The area’s two largest economic development groups are discussing a possible merger, officials from the two agencies said Tuesday.
The Spokane Regional Chamber of Commerce and the Spokane Area Economic Development Council (EDC) have a joint board meeting on Aug. 24 to examine the possible consolidation.
Several options exist, ranging from full merger to other variations, said Rich Hadley, president and CEO of the Spokane Regional Chamber. Options include forming a single oversight board with two separate budgets, or allowing one group to become an affiliate of the other.
Hadley and Betsy Cowles, a member of the chamber’s executive committee, briefed Spokane County commissioners Tuesday on the discussions the groups are having and on a recent trip taken by them and six other officials to Lexington, Ky., and Milwaukee, two cities that have undertaken similar mergers. The county is the largest single contributor to the EDC’s budget, while the chamber receives nearly all of its operating budget from its member businesses.
Hadley noted that if a combination occurs, the guiding principle would be to develop a more competitive strategy to enhance the area’s economic assets.
“The goal would not be to cut dues (to members), but to see our investments get more results.

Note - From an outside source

[6.8, 9.3, 11.0], "rev-vdW-DF2": [10.1, 12.0, "at once"], "optB88-vdW": [6.4, 9.0, 10.7], "HSE06-D3(BJ)": [5.3, 8.1, 10.0], "ωB97M-V": [5.0, 7.8, 9.7], "spread": [5.1, 4.2, null]}}}, "fastest_reaction_by_r²SCAN+rVV10_at_250_C": {"equation": "O–H* + SiMe₂(NMe₂)₂ → O–SiMe₂(NMe₂)* + HNMe₂", "sort": "exchange of its NMe₂ with the face's O–H", "lengths_at_its_top_Å": {"O–H, parting": 1.02, "H–N, forming": 1.61, "Si–O, forming": 2.42}, "barrier_eV": {"r²SCAN+rVV10": 0.66, "rev-vdW-DF2": 0.56, "optB88-vdW": 0.65, "HSE06-D3(BJ)": 0.81, "ωB97M-V": 0.82, "spread": "0.26 eV (39%)"}, "top_eV": {"r²SCAN+rVV10": -0.57, "rev-vdW-DF2": -0.39, "optB88-vdW": -0.61, "HSE06-D3(BJ)": -0.54, "ωB97M-V": -0.57, "spread": "0.22 eV (39%)"}, "reaction_energy_with_the_by_product_in_the_gas_eV": {"r²SCAN+rVV10": -0.84, "rev-vdW-DF2": -0.75, "optB88-vdW": -0.86, "HSE06-D3(BJ)": -0.82, "ωB97M-V": -0.78, "spread": "0.11 eV (13%)"}, "desorption_barrier_of_the_by_product_eV": {"r²SCAN+rVV10": 0.54, "rev-vdW-DF2": 0.44, "optB88-vdW": 0.63, "HSE06-D3(BJ)": 0.6, "ωB97M-V": 0.59, "spread": "0.19 eV (35%)"}, "vibrations": "calculated", "log10_prefactor_per_second_at_250_C": 11.0}, "log10_rate_of_the_fastest_reaction_per_site_per_second": {"r²SCAN+rVV10": [1.9, 0.8, 0.1], "rev-vdW-DF2": [-0.2, -0.9, -1.3], "optB88-vdW": [2.4, 1.2, 0.4], "HSE06-D3(BJ)": [1.3, 0.6, -0.1], "ωB97M-V": [1.3, 0.8, 0.0], "spread": [2.6, 2.1, 1.7]}, "other_reactions": [{"equation": "SiMe₂(NMe₂)₂ → SiMe₂(NMe₂)* + NMe₂*", "doubts": ["Some of these results are doubtful; see the notes after them."], "r²SCAN+rVV10": {"top_eV": 0.13, "reaction_energy_eV": -0.83}, "notes_on_the_results": {"doubts": ["At 250 °C its product mostly falls back.", "Its reaction energy is that of a lower form of the product, to which no way was calculated."]}}]}}, "inhibitor_layers": {"W(110)": {"form": "a layer of SiC₄H₁₂N and C₂H₆N from SiMe₂(NMe₂)₂, held by Si–W and N–W bonds (SiMe₂(NMe₂)₂ → SiC₄H₁₂N* + C₂H₆N*)", "molecules_in_the_cell": 2, "molecules_per_nm2": 1.3, "height_Å": 4.6, "bonds_to_the_face": {"Si–W": {"for_each_molecule": 2.0, "mean_Å": 2.73}, "N–W": {"for_each_molecule": 1.0, "mean_Å": 2.28}}, "share_of_the_face_hidden_from_above": 0.83, "widest_opening_from_above_Å": 2.0, "widest_opening_with_one_missing_Å": 6.2, "energy_of_adding_the_first_eV": {"r²SCAN+rVV10": -3.34, "rev-vdW-DF2": -3.0, "optB88-vdW": -2.93, "spread": "0.41 eV (12%)"}, "energy_of_adding_the_last_eV": {"r²SCAN+rVV10": -2.9, "rev-vdW-DF2": -2.55, "optB88-vdW": -2.58, "spread": "0.35 eV (12%)"}, "energy_of_adding_one_more_than_our_cut_off_eV": {"r²SCAN+rVV10": 1.5, "rev-vdW-DF2": 1.83, "optB88-vdW": 1.82, "spread": "0.33 eV (22%)"}, "loss_by_H₂O": {"equation": "C₄H₁₂NSi* + H₂O → C₄H₁₃NOSi + H*", "doubts": ["Some of these results are doubtful; see the notes after them."], "top_eV": {"r²SCAN+rVV10": -0.08, "rev-vdW-DF2": 0.04, "optB88-vdW": 0.07, "spread": "0.15 eV"}, "reaction_energy_with_the_by_product_in_the_gas_eV": {"r²SCAN+rVV10": 0.48, "rev-vdW-DF2": 0.45, "optB88-vdW": 0.45, "spread": "0.03 eV (6%)"}, "vibrations": "calculated", "log10_rate_per_molecule_per_second": {"r²SCAN+rVV10": [-5.7, -0.9, 2.3], "rev-vdW-DF2": [-2.1, 1.9, 2.4], "optB88-vdW": [-2.4, 1.7, 2.1], "spread": [3.6, 2.8, 0.3]}, "notes_on_the_results": {"doubts": ["Its path passes through a minimum at -1.71 eV in r²SCAN+rVV10, and its rate includes the wait there, with another state's vibrations standing in for that minimum's.", "The layer is crowded, in that its weakest molecule gains 0.4 eV less than a lone one in r²SCAN+rVV10. Any one molecule's loss can relieve that, so a fast loss may only thin the layer."]}}}, "HfO₂": {"form": "a layer of SiC₄H₁₂N from SiMe₂(NMe₂)₂, held by Si–O and N–Hf bonds, in place of some of the face's H (SiMe₂(NMe₂)₂ + H* → SiC₄H₁₂N* + C₂H₇N)", "doubts": ["Some of these results are doubtful; see the notes after them."], "molecules_in_the_cell": 2, "molecules_per_nm2": 1.7, "height_Å": 3.8, "bonds_to_the_face": {"Si–O": {"for_each_molecule": 1.0, "mean_Å": 1.63}}, "hydrogen_bonds": {"the face's O–H to its N": {"for_each_molecule": 1.0, "mean_Å": 1.73}}, "share_of_the_face_hidden_from_above": 0.65, "widest_opening_from_above_Å": 3.9, "widest_opening_with_one_missing_Å": 8.4, "face's_protons_left_in_the_cell": {"O–H": 6}, "energy_of_adding_the_first_eV": {"r²SCAN+rVV10": -1.39, "rev-vdW-DF2": -1.26, "optB88-vdW": -1.4, "HSE06-D3(BJ)": -1.47, "ωB97M-V": -1.35, "spread": "0.21 eV (15%)"}, "energy_of_adding_the_last_eV": {"r²SCAN+rVV10": -1.28, "rev-vdW-DF2": -1.14, "optB88-vdW": -1.38, "HSE06-D3(BJ)": -1.41, "ωB97M-V": -1.3, "spread": "0.27 eV (21%)"}, "energy_of_adding_one_more_than_our_cut_off_eV": {"r²SCAN+rVV10": -0.66, "rev-vdW-DF2": -0.39, "optB88-vdW": -0.69, "HSE06-D3(BJ)": -0.76, "ωB97M-V": -0.85, "spread": "0.46 eV (70%)"}, "loss_by_heat": {"equation": "C₄H₁₂NOSi* + H* → C₄H₁₃NOSi", "top_eV": {"r²SCAN+rVV10": 1.0, "rev-vdW-DF2": 1.06, "optB88-vdW": 1.05, "HSE06-D3(BJ)": 1.04, "ωB97M-V": 0.95, "spread": "0.11 eV (11%)"}, "note": "In r²SCAN+rVV10 its top is crossed far faster than this, and the rate is set by the escape of what leaves.", "reaction_energy_with_the_by_product_adsorbed_eV": {"r²SCAN+rVV10": 0.96, "rev-vdW-DF2": 1.02, "optB88-vdW": 0.99, "HSE06-D3(BJ)": 0.99, "ωB97M-V": 0.86, "spread": "0.16 eV (17%)"}, "reaction_energy_with_the_by_product_in_the_gas_eV": {"r²SCAN+rVV10": 2.64, "rev-vdW-DF2": 2.44, "optB88-vdW": 2.71, "HSE06-D3(BJ)": 2.67, "ωB97M-V": 2.68, "spread": "0.27 eV (10%)"}, "vibrations": "calculated", "log10_rate_per_molecule_per_second": {"r²SCAN+rVV10": [-11.4, -5.6, -1.7], "rev-vdW-DF2": [-9.0, -3.6, 0.0], "optB88-vdW": [-12.2, -6.2, -2.2], "HSE06-D3(BJ)": [-11.7, -5.9, -1.9], "ωB97M-V": [-11.9, -6.0, -2.0], "spread": [3.2, 2.6, 2.2]}, "notes_on_the_results": {"doubts": ["The layer is named after a lone molecule's first product, and the full layer has no N–Hf bond."]}}, "loss_by_H₂O": {"equation": "C₄H₁₂NOSi* + H₂O → C₄H₁₃NOSi + OH*", "top_eV": {"r²SCAN+rVV10": -0.08, "rev-vdW-DF2": -0.01, "optB88-vdW": -0.1, "HSE06-D3(BJ)": 0.02, "ωB97M-V": -0.02, "spread": "0.12 eV"}, "note": "In r²SCAN+rVV10 its top is crossed far faster than this, and the rate is set by the escape of what leaves.", "reaction_energy_with_the_by_product_adsorbed_eV": {"r²SCAN+rVV10": -0.1, "rev-vdW-DF2": -0.01, "optB88-vdW": -0.12, "HSE06-D3(BJ)": -0.01, "ωB97M-V": -0.11, "spread": "0.11 eV (110%)"}, "reaction_energy_with_the_by_product_in_the_gas_eV": {"r²SCAN+rVV10": 0.99, "rev-vdW-DF2": 0.94, "optB88-vdW": 1.13, "HSE06-D3(BJ)": 1.14, "ωB97M-V": 1.01, "spread": "0.20 eV (20%)"}, "vibrations": "calculated", "log10_rate_per_molecule_per_second": {"r²SCAN+rVV10": [-3.0, -0.9, 0.6], "rev-vdW-DF2": [-2.5, -0.4, 0.9], "optB88-vdW": [-4.8, -2.3, -0.6], "HSE06-D3(BJ)": [-4.9, -2.4, -0.7], "ωB97M-V": [-3.3, -1.1, 0.4], "spread": [2.4, 2.0, 1.6]}, "notes_on_the_results": {"doubts": ["The layer is named after a lone molecule's first product, and the full layer has no N–Hf bond."]}}, "notes_on_the_results": {"doubts": ["Its first molecule's energy is -1.39 eV in r²SCAN+rVV10, where the separate calculation of its reactions on the clean face gave -0.84, at another site or in another pose or cell.", "It's named after a lone molecule's first product, and the full layer has no N–Hf bond."]}}}, "precursor_on_a_full_layer": {"W(110)": {"cell": "1.48 nm², with 138 atoms in the slab and its layer, 2×2 k-points and a cutoff of 510 eV", "whole_molecule": {"held_by": "no bond or hydrogen bond, going by distances", "shortest_distances_Å": {"its C to an inhibitor's H": 2.64}, "height_of_its_Hf_above_the_undisturbed_layer's_highest_heavy_atom_Å": 3.3, "bader_charge_of_the_bound_molecule_e": 0.0, "binding_energy_eV": {"r²SCAN+rVV10": -0.78, "rev-vdW-DF2": -0.64, "optB88-vdW": -0.93, "spread": "0.29 eV (37%)"}, "vibrations": "estimated", "desorption": {"log10_prefactor_per_second_at_250_C": 19.1, "log10_rate_constant_per_second": {"r²SCAN+rVV10": [11.2, 12.7, "at once"], "rev-vdW-DF2": [12.8, "at once", "at once"], "optB88-vdW": [9.4, 11.3, 12.5], "spread": [3.4, null, null]}}}, "fastest_reaction_by_r²SCAN+rVV10_at_250_C": {"equation": "Hf(NMe₂)₄ → C₈H₂₃HfN₄* + H*, by C–H scission", "doubts": ["Some of these results are doubtful; see the notes after them."], "sort": "scission of one of its C–H bonds", "lengths_at_its_top_Å": {"C–H, parting": 1.58}, "barrier_eV": {"r²SCAN+rVV10": 1.56, "rev-vdW-DF2": 1.67, "optB88-vdW": 1.76, "spread": "0.20 eV (13%)"}, "top_eV": {"r²SCAN+rVV10": 0.78, "rev-vdW-DF2": 1.03, "optB88-vdW": 0.84, "spread": "0.25 eV (32%)"}, "reaction_energy_eV": {"r²SCAN+rVV10": 0.21, "rev-vdW-DF2": 0.55, "optB88-vdW": 0.35, "spread": "0.34 eV (162%)"}, "vibrations": "from the clean face and estimated", "log10_prefactor_per_second_at_250_C": 8.5, "notes_on_the_results": {"doubts": ["By r²SCAN+rVV10 at 250 °C its H could return within a second, so its rate holds only if that H is carried off.", "Its saddle wasn't followed down to the reactants and the products.", "The search moved inhibitors by up to 2.2 Å across the face, and the energies include that. No barrier to those moves was calculated, so the layer may block more than this shows."]}}, "log10_rate_of_the_fastest_reaction_per_site_per_second": {"r²SCAN+rVV10": [-14.7, -13.2, -12.1], "rev-vdW-DF2": [-17.7, -15.6, -14.2], "optB88-vdW": [-15.4, -13.7, -12.6], "spread": [3.0, 2.4, 2.1]}, "other_reactions": [{"equation": "Hf(NMe₂)₄ → Hf(NMe₂)₃* + NMe₂*", "doubts": ["Some of these results are doubtful; see the notes after them."], "r²SCAN+rVV10": {"top_eV": 1.39, "reaction_energy_eV": 0.93}, "notes_on_the_results": {"doubts": ["At 250 °C its product mostly falls back.", "Its saddle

We think a different structure could accomplish that,” Hadley said in his presentation to county commissioners.
Hadley said a timeline has not been set, if a merger or closer alliance is approved.

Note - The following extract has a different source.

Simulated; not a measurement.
{"formula": "RhPtSn4", "space_group": "P4/mmm", "property": "plasma frequency and Fermi velocity", "method": {"name": "r²SCAN", "program": "The DFT code and BoltzTraP2 26.3.1", "known_error": "In our tests on 28 metals, its plasma frequencies missed the measured ones by 13% in the median and were mostly too high, most of all in the magnets Fe and FeSn, at 1.7 and 2.6 times the measured."}, "notes": ["BoltzTraP2 interpolated the bands from 990 irreducible k-points. The sums over the Fermi surface are at 300 K, without spin–orbit coupling. The plasma frequency is Drude's, unscreened. All electrons are taken to have one mean free path λ, which isn't calculated. Correlations that make electrons heavier are left out."], "values": {"plasma_frequency_eV": 5.49, "rms_fermi_velocity_1e5_m_per_s": 9.55, "resistivity_times_mean_free_path_1e-16_ohm_m2": 16.6, "lowest_plasma_frequency_eV": 5.29, "highest_plasma_frequency_eV": 5.6, "resistivity_times_mean_free_path_along_best_axis_1e-16_ohm_m2": 16.2, "resistivity_times_mean_free_path_along_worst_axis_1e-16_ohm_m2": 17.5}, "structure": {"cell": {"a": 4.521, "c": 6.421}, "sites": [["Rh", "1a", 0, 0, 0], ["Pt", "1d", 0.5, 0.5, 0.5], ["Sn", "4i", 0, 0.5, 0.2451]], "relaxed_in": "r²SCAN", "starting_structure": "a calculated one from the Alexandria database"}, "ground_state": {"method": "r²SCAN", "program": "dft", "energy_above_hull_meV_per_atom": 0, "magnetic_order": "none"}, "notes_on_the_results": {"notes": ["The plasma frequency is 5.60 eV in the ab plane and 5.29 along c, with a root mean square of 5.49. On their own k-mesh, these sums have 0.28 states per eV and atom at the Fermi level.", "The resistivity times λ is 16.2 × 10⁻¹⁶ Ω m² in the ab plane and 17.5 along c, with a harmonic mean of 16.6."]}, "run_times": {"this_property": ["r²SCAN single point with band energies, 2 runs (6 atoms, 360 k-points): 13 s (bands at 63 k-points) and 17 s (bands at 160 k-points) on 4 vCPUs (AMD EPYC).", "r²SCAN single point with band energies, 5 runs (6 atoms, 360 k-points): from 8 s (bands at 320 k-points) to 13 s (bands at 990 k-points) on 16 vCPUs (AMD EPYC), summing to 52 s.", "BoltzTraP2, band interpolation and Boltzmann transport, 4 runs (6 atoms): from 16 s (5 bands, 63 irreducible k-points) to 27 s (6 bands, 990 irreducible k-points) on 4 vCPUs (AMD EPYC), summing to 83 s.", "Together these used 21 vCPU-minutes."]}}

He chose not to use the word “merger,” saying he preferred the term “integration” because it focuses “on the process being followed,” and avoids the implication that parts of the merged groups would be eliminated.
The two organizations do different things. The chamber focuses on work force training and policy advocacy. The EDC — which had been part of the chamber until the 1980s — focuses on company recruitment and job retention. The chamber’s annual budget is $1.6 million; the EDC’s is $1.24 million.
Cowles, who is chairwoman of The Spokesman-Review’s parent company, Cowles Co., told commissioners the recent visits convinced her that Spokane’s economic development efforts need a stronger financial base, along with a better way to provide accountability to groups that back those efforts.
She added that other area development groups have been invited to meet with the chamber and EDC boards on Aug. 24 and throughout the process. Participation by other groups in any new organization would be welcome, but their role and level of commitment is their choice, said Cowles.
Another factor behind the merger talks is board burnout, said Jon Eliassen, president and CEO of the EDC. Eliassen, who did not attend Tuesday’s meeting, said that both groups often share the same directors. “Our members have said it would be more efficient (by having one group) and would avoid duplicated meetings and duplicated efforts,” he said.
Hadley also told commissioners the opportunity for a happy union is “a perishable moment,” a phrase used by Providence Health Care CEO Skip Davis, who is chairman of the chamber board. Eliassen, who became head of the EDC in 2003, has joked often that he never intended to stay more than three years after retiring from Avista Corp. And Hadley, who’s 59, said, “I’m not at the beginning of my professional career.”